WHAT’S YOUR SIZE?

Recently, the members of a musicians’ forum on Facebook to which I belong were debating the appropriate length of an album. Before the thread veered off into “Who is Kraftwerk?” territory (freakin’ idiot kids), the questions were many, some of them even relevant. How long is too long? Which is better, an EP or an LP? Is a double album even a thing anymore? Do magazines review EPs?

This got me thinking, since my upcoming record clocks in at two discs, 33 songs, and more than two-and-a-half hours. Is that too much? Would anyone listen to that amount of music? Did I really give a shit? The answer to all three of those questions is likely no, but they’re at least worthy of a brief investigation.

In the “old” days, there were only singles. Yes, LPs existed, but they weren’t the preferred medium of commercial music acts. Back in the ’50s, an artist could go into the studio and cut two songs in two hours and have a 45 ready to go out to the radio stations, where the PR folks would pay for a healthy bit of airtime to make the record a smash hit. As the ’60s rolled around, and LPs found their place on the turntables and in the collective conscience of the listening public, more songs — more good songs — were needed to fill up the two sides (about 45 total minutes). Radio DJs played their favorite tracks, sometimes not even the designated singles, and by the late-’70s, some stations were playing full album sides. FM, man.

So, mid-timeline, we can address the main question. How long was too long? For Frank Zappa and the Mothers of Invention (Freak Out) and Bob Dylan (Blonde on Blonde) — the battle still rages as to who released the first double vinyl rock album in 1966 — an hour-and-a-half was just perfect.
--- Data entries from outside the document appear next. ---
DFT results

Task: estimate the r²SCAN result for Mg$_{2}$NiSO$_{3}$ (Amm2) (remark: doubtful: the cell and its end members may not have kept one structure).
Answer: energy of mixing ΔE$_{mix}$ (reference states: Mg$_{2}$NiO$_{4}$ and Mg$_{2}$NiS$_{4}$, both in space group Cmmm) -5.753 meV per atom

Q: What does TPSS give for Mg$_{2}$NiS$_{2}$O$_{2}$ (Cmmm) (remark: doubtful: it includes the strain energy of another functional's geometry)?
A: The energy of mixing ΔE$_{mix}$ (reference states: Mg$_{2}$NiO$_{4}$ and Mg$_{2}$NiS$_{4}$, both in space group Cmmm) is 167.0 meV per atom.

At the r²SCAN+rVV10 level, AgTlO2 (space group R-3m) shows a shear modulus of 16 GPa and a Young's modulus of 46 GPa.
According to r²SCAN, WInO4 (space group P2/c) has an energy of formation of -2.05 eV/atom.
At the PBEsol level, Ti7Te (space group Fm-3m) shows a volume of 16.8 Å³/atom.
According to r²SCAN+rVV10, the (010) surface of ZrSnF6 (space group P2/c) has an ionization energy of 6.45 eV.
According to HSE06, as a correction to r²SCAN+rVV10, the (110) facet of chalcopyrite copper indium telluride (atoms: as cut) has an ionisation energy by HSE06 of 4.89 eV and an electron affinity by HSE06 of 3.68 eV.
According to r²SCAN, CoHf2Si2 (space group C2/m) has an elongation of the equilibrium shape of 1.06, a flatness of the equilibrium shape of 1.05, a share of the equilibrium shape on its main form of face of 19 %, a mean surface energy of the equilibrium shape of 2.23 J/m², a formation energy of a 5 nm particle of -0.571 eV per atom and a sphericity of the equilibrium shape of 0.95.
At the r²SCAN level, ZnCu4Pt3 (space group Immm) shows an energy of formation of -0.26 eV/atom.
According to r²SCAN, the (010) facet of SnNb3C (space group Cmcm) has a surface energy of 1.79 J/m2.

They were long albums, with lots of songs, but they still sold. And they set in motion a movement among the more daring of their peers.

Double albums proliferated over the next decade, but slowly died out with the short attention spans of Americans seduced by MTV. By the mid-’80s, double albums were all but dead (excepting live and greatest hits records, and box sets). With the advent of iTunes in the early 2000s, and the proliferation of other online marketplaces and streaming services since, it seems even the single has made a comeback.
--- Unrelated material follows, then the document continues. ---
Calculations on the gas-phase reaction PdMe2(tmeda) → PdMe(tmeda) + Me (tmeda: tetramethylethylenediamine) with a collision-limit estimate on ωB97M-V//PBE0-D3(BJ) (remark: not checked against measurements) yield an upper limit of log10 k∞ (k∞ in s⁻¹) at 200 °C of -8.5, an upper limit of log10 k∞ (k∞ in s⁻¹) at 300 °C of -3.6 and an upper limit of log10 k∞ (k∞ in s⁻¹) at 400 °C of -0.2. With PBEsol, we obtain for B2 CdSc a lattice parameter a of 3.485 Å. Experimentally, it has a = 3.513 Å (CsCl type, 298 K). Calculations on interstitial W inside the layer in free-standing monolayer WSe2 (2H) under 2% biaxial compression with dielectric-dependent range-separated hybrid r2SCAN (remark: the same atoms are lower as another defect; a charge is only barely stable; such values missed their lab check) yield a (2+/+) level relative to the valence band maximum of 0.09 eV, a (2+/+) level's depth below the conduction band minimum of 2.58 eV and a position of the +2/+1 defect transition level relative to E_vac of -5.61 eV. With transition-state theory on optB88-vdW//r2SCAN+rVV10, we obtain for the reaction N-[C3H7Cl2Si]* + Hf(NMe2)4 → N-Hf(NMe2)3* + [C3H7Cl2Si]NMe2 (Hf(NMe2)4 = tetrakis(dimethylamido)hafnium) at a full inhibitor layer of trichloro(propyl)silane (bound by Si(nPr)Cl3 + H* → SiC3H7Cl2* + HCl; 2.6 per nm²), less one molecule per cell, on amorphous Si3N4 with 4.3 NH2 and 4.3 NH per nm² (1.16 nm² cell, gas at 10 Pa) (remark: not checked against measurements; a higher saddle may lie on the way; from a constrained structure, not a true saddle; its edge-sharing tetrahedra may be unusually reactive; one patch of a glass that a learned potential made; the separated products may be too high; the slab has a lower form; with estimated vibrations) a log10(r_net / s⁻¹) per site at 150 °C, competing reactions neglected of -32.5, a log10(r_net / s⁻¹) per site at 250 °C, competing reactions neglected of -27.6 and a log10(r_net / s⁻¹) per site at 350 °C, competing reactions neglected of -24.2. Calculations on Zn/Si co-substituted wurtzite AlN with cation-site fractions of 16.7% Zn and 16.7% Si ((0001) film, -2% epitaxial strain, one Al32Zn8Si8N48 SQS supercell, single-domain state) with PBEsol (remark: the same calculation in r2SCAN+rVV10 missed its lab check) yield an effective thin-film piezoelectric coefficient d33,f (substrate-clamped, along the surface normal) of 2.28 pm/V. Calculations on the etch step (*Si)2(*SiH)Ge(OH) + H2O(g) → (*Si)2Ge(OH)2 + *SiH2 (H2O breaking the Ge-Si dimer bond) on (100)-oriented Si0.5Ge0.5 with a 2×1 surface whose dimer atoms each carry one H (attack on the 2.46 Å bond of the Ge with pre-reaction bonds to O (1.81 Å) and Si (2.40, 2.42, 2.46 Å), in a cell of 1.22 nm²) with transition-state theory on RPBE//r2SCAN+rVV10 (remark: r2SCAN+rVV10 missed its lab check on barriers; one random arrangement of the alloy) yield a common logarithm of the rate in s⁻¹ per empty site for crossing the barrier from the gas at 1 Torr and 25 °C of -22.3, a common logarithm of the rate in s⁻¹ per empty site for crossing the barrier from the gas at 1 Torr and 250 °C of -11.8 and a common logarithm of the rate in s⁻¹ per empty site for crossing the barrier from the gas at 1 Torr and 600 °C of -6.0. Calculations on Al dopant on the Zn sublattice at the (11-20)-plane 180° domain wall in wurtzite ZnO (armchair-oriented inversion boundary, net defect charge +1 e, 116 Å² of interface per defect) with r2SCAN on r2SCAN+rVV10 geometries (remark: not checked against measurements; uncorrected for its images' field, which can attract the wall) yield a domain-wall binding energy of the defect (positive = bound) of 0.052 eV and an absolute domain-to-domain energy difference of the defect of 0.000 eV. With r2SCAN+rVV10//rev-vdW-DF2, we obtain for the reaction SiH2Br* → SiHBr* + H* on Mo(110) (remark: not checked against measurements) a ΔE_rxn (species adsorbed separately) of -0.49 eV. Calculations on gas-phase TiCl4(CO) fragmenting into TiCl3(CO) and atomic chlorine with PBE0-D3(BJ)//ωB97X-D3(BJ) (remark: not checked against measurements) yield a BDE at 0 K of 3.25 eV. Calculations on Si–C bond cleavage in the SiC or SiCO cluster model SiF3-CH2SiH3 by F⁻ in aqueous solution (microsolvated by 3 extra waters, 1 mol/L etchant, associative route) with ωB97M-V/C-PCM//B3LYP-D4 (remark: this method missed its lab check) yield a Gibbs free energy barrier at 25 °C (largest rise from the reactants or any preceding minimum) of 120.0 kJ/mol and a decadic logarithm of the Eyring–Polanyi rate per bond in s⁻¹ at 25 °C with etchant at 1 mol dm⁻³ of -8.2. With r2SCAN+rVV10, we obtain for the band of the symmetric C-H stretch of CH2 bonded to C and S (one mode per cell) at the reacting site after the step EtSH → SEt* + H* (EtSH dissociates at a bond to H) on pristine Co(0001) (cell area 0.8 nm²) (remark: not checked against measurements; the product may have lower forms) an IIR per cell (E ⊥ surface) of 0.3 km/mol. Calculations on Zn/Hf co-substituted wurtzite Al0.75Sc0.25N with cation-site fractions of 4.17% Zn and 4.17% Hf (stress-free, Al32Sc12Hf2Zn2N48 SQS supercell, one configuration) with HSE06 (remark: the same calculation in r2SCAN+rVV10 missed its lab check) yield a thickness coupling coefficient kt² of 17.8 %. Calculations on monoclinic (P21/c) HfO2 with Dy on 6.25% of the cation sites and compensating vacancies on 1.56% of the O sites (stress-free, one quasi-random Hf30Dy2O63 cell) with PBEsol yield an εr^S (static, mean) of 18.0, a lowest principal static κ at fixed strain of 15.1, an intermediate principal component of the static permittivity tensor (clamped) of 18.5 and a largest principal static dielectric constant at fixed strain of 20.3. With LAK ΔSCF on r2SCAN geometries, we obtain for a Zn atom (neighbours O at 1.96, 2.03, 2.21 and 2.27 Å; H at 1.63 Å; nearest metal Ga at 3.06 Å; 1.63 Å from the defect) at interstitial H (charge -1; as H on metal; nearest metals Zn at 1.6 Å, Zn at 1.7 Å, Ga at 2.3 Å, Zn at 2.8 Å and In at 3.1 Å) in amorphous In-Ga-Zn oxide (In:Ga:Zn = 1:3:6) (remark: not checked against measurements; a learned potential made the glass; usually not the lowest form at this charge; without the cell's charged background, about 0.2 eV higher per unit of positive charge) a Zn 2p binding energy relative to the average for zinc in the defect-free film of -0.06 eV. With r2SCAN+rVV10, we obtain for the etch step *In + *PH2 + HF(g) → *In-F + PH3(g) (HF turning PH2 into PH3; once the site has reacted with 1 HF) on InP(100)-(2×2), ending in P dimers with one H each (1.39 nm² surface cell) (remark: not checked against measurements; the product is barely a minimum) a reaction energy to the adsorbed products, referenced to the separated reactants, excluding desorption of -0.16 eV. With r2SCAN+rVV10, we obtain for ZnO (wurtzite), Mg content 41.7% of cation sites (stress-free, one Zn28Mg20O48 SQS, most favourable unconstrained ferroelectric reversal path identified in a cell of 48 f.u.) (remark: not checked against measurements; its saddle is one of uniform reversal) a transition-state energy for polarization switching, relative to the initial polar state of 40.1 meV per formula unit. Calculations on the elementary step C2H2* → CHC* + H* on β-Mo2N(001) (Mo/N termination) with harmonic transition-state theory on RPBE//rev-vdW-DF2 yield a log₁₀ of the forward rate constant kf (s⁻¹) at 200 °C of 9.9, a log₁₀ of the forward rate constant kf (s⁻¹) at 300 °C of 10.5, a log₁₀ of the forward rate constant kf (s⁻¹) at 400 °C of 10.9, a log10 kb (s⁻¹ per site, unit coverages) at 300 °C of 8.5 and a log10 of the reaction probability per incident gas molecule at 300 °C of 0.0. Calculations on a Bi_Mg center in MgO (magnesium oxide) (space group Fm-3m) with HSE06 (remark: a charge may not be stable) yield a 0–0 transition energy for electron capture starting from charge state +2 of 4.87 eV, a relaxation energy for electron capture in charge state +2 of 1.22 eV, an average phonon energy for electron capture in charge state +2 of 88 meV, a lower limit of the Huang-Rhys parameter for electron capture at q = +2 of 13.9, a classical NMP barrier (e⁻ capture, initial charge state +2) of 2.74 eV and a vertical emission energy for radiative electron capture by the +2 state of 3.65 eV. With r2SCAN+rVV10//rev-vdW-DF2, we obtain for the Co(CH2CHCH2)(CO)3* + H* -> Co(CO)3* + CH3CHCH2* step on the Si-terminated CoSi2(111) slab (remark: the same calculation in rev-vdW-DF2 missed its lab check; an adsorbed state has a lower form, perhaps behind a barrier; the path may rise further; a lower path, on which other bonds change too, may exist; only an estimate, as no saddle converged) an activation energy relative to the separately adsorbed reactants of 0.94 eV. Calculations on a Si dangling bond (backed by three C) near the interface of nitrided SiO2 on the polar faces of 4H-SiC (0.7 Å into the 4H-SiC from interface 1, the Si face, (0001), of 4H-SiC against nitrided SiO2, total charge 0, reaction: Si• + H2 → Si-H + H) with LC-ωPBE (remark: one path at one site in one model; the end is hardly a minimum; the same calculation in HSE06 missed its lab check) yield a reverse activation energy of 0.07 eV and a ΔE = E_final − E_initial of 0.50 eV. With r2SCAN+rVV10, we obtain for one Cl2 molecule in SiO2 (amorphous) (one amorphous cell, at its Si8O8 ring bottleneck, nearest atom 2.08 Å from the center in the gas-free matrix, minimum penetrant–matrix distance Cl–O 2.78 Å) (remark: not checked against measurements; a learned potential made the glass) an activation energy of permeability (peak of the lowest-barrier path across the glass, gas-phase reference) of 1.17 eV, a migration barrier from the lowest-energy site to the highest saddle point on the most favorable path through the glass of 1.62 eV and a zero-point energy (ZPE) correction to the energy barrier for permeation of 0.04 eV. Calculations on the gas-phase dissociative electron attachment e⁻ + Si(OH)(OEt)3 → Si(OEt)3 + OH⁻ with B2GP-PLYP-D3(BJ)//ωB97X-D3(BJ) (remark: not checked against measurements) yield a 0 K thermochemical limit for the reaction of 4.09 eV. Calculations on an In atom (neighbours O at 2.08, 2.17, 2.24, 2.30 and 2.62 Å; H at 1.81 Å; nearest metal In at 3.21 Å; 1.81 Å from the defect) at an O vacancy holding one H (charge +1; as H on metal; the missing O was bonded to 4 In; nearest metals In at 2.0 Å, In at 2.5 Å, In at 2.6 Å, In at 3.0 Å and In at 3.7 Å) in amorphous In2O3 with LAK on r2SCAN geometries (remark: such values missed their lab check, which had only other elements; a learned potential made the glass) yield a ¹¹⁵In quadrupolar coupling constant C_Q of 268 MHz and an electric-field-gradient (EFG) asymmetry η of 0.68. Calculations on a stack of α-In2Se3-type Ga2Se3 (fourfold side down), α-In2Se3-type Ga2Se3 (fourfold side down) and α-In2Se3-type Ga2Se3 (fourfold side up) (bottom to top) in AbBcA BaAcB AcBbA stacking (stacking listed bottom to top, anions in uppercase) with r2SCAN+rVV10 (remark: not checked against measurements) yield a van der Waals gap between the facing atomic planes of layers 1 and 2 from the bottom of 3.255 Å and a van der Waals gap between the facing atomic planes of layers 2 and 3 from the bottom of 3.174 Å. Calculations on Al vacancy in IrAl (space group Pm-3m) with PBEsol (remark: the same calculation in r2SCAN missed its lab check on diffusion in compounds; pairs of vacancies form at almost no cost in this crystal) yield a sum of defect formation energy and migration barrier, stoichiometric crystal at 300 °C of 2.55 eV. With a collision-limit estimate on ωB97M-V//PBE0-D3(BJ), we obtain for the gas-phase reaction SiH2(NEt2)2 → SiH(NEt2)2 + H (remark: not checked against measurements) an upper limit of log10 k∞ (k∞ in s⁻¹) at 200 °C of -26.6, an upper limit of log10 k∞ (k∞ in s⁻¹) at 300 °C of -19.0 and an upper limit of log10 k∞ (k∞ in s⁻¹) at 400 °C of -13.7. With PBE0-D3(BJ)//ωB97X-D3(BJ), we obtain for the gas-phase ion-pair formation e⁻ + ZnCl(acac) → ZnCl⁻ + acac⁺ (rearranged) + e⁻ (acac: acetylacetonato) (remark: not checked against measurements) a 0 K thermochemical limit for the reaction of 10.34 eV. With r2SCAN+rVV10, we obtain for single magnesium atom on free-standing graphene with a divacancy whose 4 rim atoms alternate N, O, N, ... (adsorption site, 70-atom periodic sheet) an E_vac − EF on the atom's side of 3.62 eV. Calculations on a substrate-free Hf0.5Zr0.5O2 film with a thickness of 8 cation layers, cut parallel to the (001) plane of the polar Pca21 crystal (P along c, Hf and Zr ordered on alternate planes, F⁻ adsorption on the positive side and F-for-O substitution on the negative side, 1 of each per 26 Å²) with one-shot HSE06 on r2SCAN+rVV10 orbitals and geometries (remark: not checked against measurements; the k-mesh can miss a band edge) yield an electron affinity from the bulk CBM at the positive polar surface of 1.72 eV and a χ (bulk CBM, P⁻ surface) of 2.50 eV. With PBEsol on r2SCAN geometries, we obtain for a La_Ti center in TiSi2 (titanium disilicide) (space group Fddd) (element-rich limits at μi = μi(pure element) or where a vacancy formation energy reaches zero, other compounds neglected) (remark: not checked against measurements) a La impurity formation energy in the Ti-rich limit, referenced to bulk La of 4.58 eV and a La impurity formation energy in the Si-rich limit, referenced to bulk La of 2.57 eV. Calculations on a substitutional nitrogen impurity (N_O) in an amorphous oxide of In and Ga in the atomic ratio 3:1 (on O site, pre-defect bond distances 1.93 Å to Ga and 2.14/2.16/2.27 Å to In) with HISS (remark: a learned potential made the glass; not checked against measurements, and a related check on crystals missed; a single hole may be bound too weakly; one site in one model) yield an effective correlation energy U_eff of -0.92 eV. With r2SCAN-D4//ωB97X-D3(BJ), we obtain for the I-loss channel forming CFBr2⁻ in DEA to gaseous CFBr2I (remark: not checked against measurements) a 0 K thermochemical limit for the reaction of -0.59 eV.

So where does that leave us?

According to the many musicians in the forum debate, 45 minutes is still the perfect album length. Some lambasted Billy Corgan for the long-winded, 28-song double-stinker Mellon Collie and the Infinite Sadness. Others advocated for creative freedom, putting the responsibility on the listener to choose how much of any given package he or she would like to hear. Of concern, though, was that artists rarely know what of their own material is good, and so they’d put all of it out there, thinking they’re prolific pop-songwriting geniuses. (But even the most prolific pop-songwriting geniuses in the history of rock released only one double album, titled simply The Beatles.)
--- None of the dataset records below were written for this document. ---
Formula; Space group; System; Method; Remark; Result; measured
Sc2MoN; P4mm, no. 99; -; r2SCAN; -; "density 5.39 g/cm³; energy above competing phases 30 meV/atom; cohesive energy 5.69 eV/atom; states at Fermi level 0.42 per eV per atom"; -
Fe4Co8Al3P; P4/mmm, no. 123; -; r2SCAN; -; "largest atomic moment 3.07 μB; magnetisation 1.42 T; size of the spin polarisation at Fermi level 100 %; lead of parallel spins over the best other order 81 meV per magnetic atom"; -
K2MgSiO4; C2221; -; r2SCAN; -; "density 2.70 g/cm³; energy above competing phases 10 meV/atom; cohesive energy 5.09 eV/atom"; -
Cu2Zn3O4; Cc, no. 9; -; r2SCAN; -; energy of formation -1.2 eV per atom; -
Ca5P3; Cmcm, no. 63; -; r²SCAN+rVV10; the magnetic order is undecided; "largest atomic moment 0.04 μB; magnetisation 0.04 T; size of the spin polarisation at Fermi level 67 %"; -
MgNi2Bi; P3, no. 143; -; r²SCAN+rVV10; the magnetic order is undecided; "largest atomic moment 0.80 μB; magnetisation 0.12 T; size of the spin polarisation at Fermi level 26 %; lead of parallel spins over the best other order 0.0 meV per magnetic atom"; -
Pd2InF7; P2_12_12, no. 18; -; r2SCAN; -; calculated band gap 1.5 eV; -
LaTa2NbN6; C2/m, no. 12; -; r2SCAN; -; net moment 0.0 μB per atom; -
Ta8MnB18; R-3m; double counting: fixed, bands: r2scan, kelvin: 600; r²SCAN+DMFT at 600 K with a fixed double counting; -; magnetic ions' share of the states at the poorer edge of the gap by DMFT, taken as 0 if there is no gap or a wide band sets it 0.00 %; -
Al2ZrS5; P-3m1, no. 164; -; r²SCAN+rVV10; -; "density 3.02 g/cm³; energy above competing phases 33 meV/atom; cohesive energy 5.03 eV/atom; states at Fermi level 0.11 per eV per atom"; -
ZnV3O4; Pm-3m; (201) surface; r2SCAN; -; surface energy 1.5 J/m²; -
Ba2Nb5O9; P4/mmm, no. 123; (2 0 1) face; r2SCAN; -; surface energy 1.5 J/m²; -
chromium arsenide; P4/nmm, no. 129; (0 0 1) face; r2SCAN; -; surface energy 0.8 J/m²; -
ZrV10O16; C222; -; r²SCAN+U; -; energy of formation -2.5 eV per atom; -
RbCeHgO3; C2/m, no. 12; -; r2SCAN; -; "density 5.87 g/cm³; energy above competing phases 138 meV/atom; cohesive energy 4.49 eV/atom"; -
HfGe3; Cmcm, no. 63; -; r2SCAN; -; "density 8.72 g/cm³; energy above competing phases 53 meV/atom; cohesive energy 4.81 eV/atom; states at Fermi level 0.24 per eV per atom"; -
Cu5GaO4; R-3m, no. 166; -; r2SCAN; -; volume 12 Å³ per atom; -
CoMo3Te4; P-1, no. 2; -; r²SCAN+rVV10; -; bulk modulus 50 GPa; -
La2CuGaAl6; P4mm, no. 99; -; r2SCAN; -; net moment 0.0 μB per atom; -
iron vanadate; Pc, no. 7; -; r²SCAN+U; -; calculated least direct gap 1.69 eV; FeVO4 (P-1): optical gap = 2.1 eV
La2Pd2S5; C2/m, no. 12; -; r²SCAN+rVV10; -; energy of formation -1.5 eV per atom; -
InSn3Sb; Cm, no. 8; -; r²SCAN+rVV10; -; "shear modulus 24 GPa; Young's modulus 60 GPa"; -
KNa2Sc2TiSe6; P-1, no. 2; -; r2SCAN; the magnetic order is undecided; "largest atomic moment 0.87 μB; magnetisation 0.04 T; size of the spin polarisation at Fermi level 100 %; lead of parallel spins over the best other order 0.0 meV per magnetic atom"; -
AuAl5Si4; Cmcm; -; r2SCAN; -; energy of formation 0.0 eV per atom; -
Sc3RhC4; Immm; -; r2SCAN; -; net moment 0.0 μB per atom; -
strontium iodide; P4_2/mnm, no. 136; -; r2SCAN; -; "density 3.84 g/cm³; energy above competing phases 20 meV/atom; cohesive energy 3.37 eV/atom"; SrI2 (Pbca): density = 4.55 g/cm³, cohesive energy = 225.5 kcal/mol
YNb3C3; P-31m; -; r2SCAN; -; "density 6.95 g/cm³; energy above competing phases 64 meV/atom; cohesive energy 7.18 eV/atom; states at Fermi level 0.28 per eV per atom"; -
Sn2NI; C2/c, no. 15; -; r²SCAN+rVV10; -; net moment 0.0 μB per atom; -
Mg5Au4Al11; C2/m, no. 12; -; r2SCAN; -; volume 18 Å³ per atom; -
ZnW2O5; P3m1; -; r2SCAN; -; calculated band gap 0.0 eV; -
La3Rh2Pt; Cmcm, no. 63; -; r2SCAN; -; volume 24 Å³ per atom; -
Ca2SbN3; C2/m, no. 12; -; r2SCAN; -; volume 13 Å³ per atom; -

For the smart (or trepidatious) artist, there’s the alternative EP, a shorter collection of songs sometimes released in 7- or 10-inch vinyl format. EPs are normally the domain of young, independent artists just getting their feet wet in the business, learning the ropes or trying to scrape together the cash for a full-length. The EP has always had cachet in the punk and underground markets, and some bands never release anything more than EPs in their catalog. But as it was pointed out in the forum, these rarely get reviewed by reputable publications. Fanzines and punk rags may give a shorter recording a spin, but most name publications won’t even accept unsolicited material — much less a cheeseball EP demo — from locals. So smaller artists seem destined to dwell in obscurity, simply because they don’t have the songs or the money (yet) to create a full album.

I guess this is where I come in. As one forum member put it: “Citrone will review an EP. Citrone will review a colonoscopy.” I probably would, if it were set to music. In my book, length is ultimately unimportant. If the songs are good (or even simply engrossing) enough to hold my attention, pile them on. While some liken music-listening to the consumption of a meal, and can become full after too many courses, I think of it more in terms of traveling. As long as the journey’s interesting, with enough turns and off-roads to spark my imagination, I’ll keep driving. Roll me down the asphalt through Blandsville, U.S.A., and I’ll drive off the road at Mile Marker 3.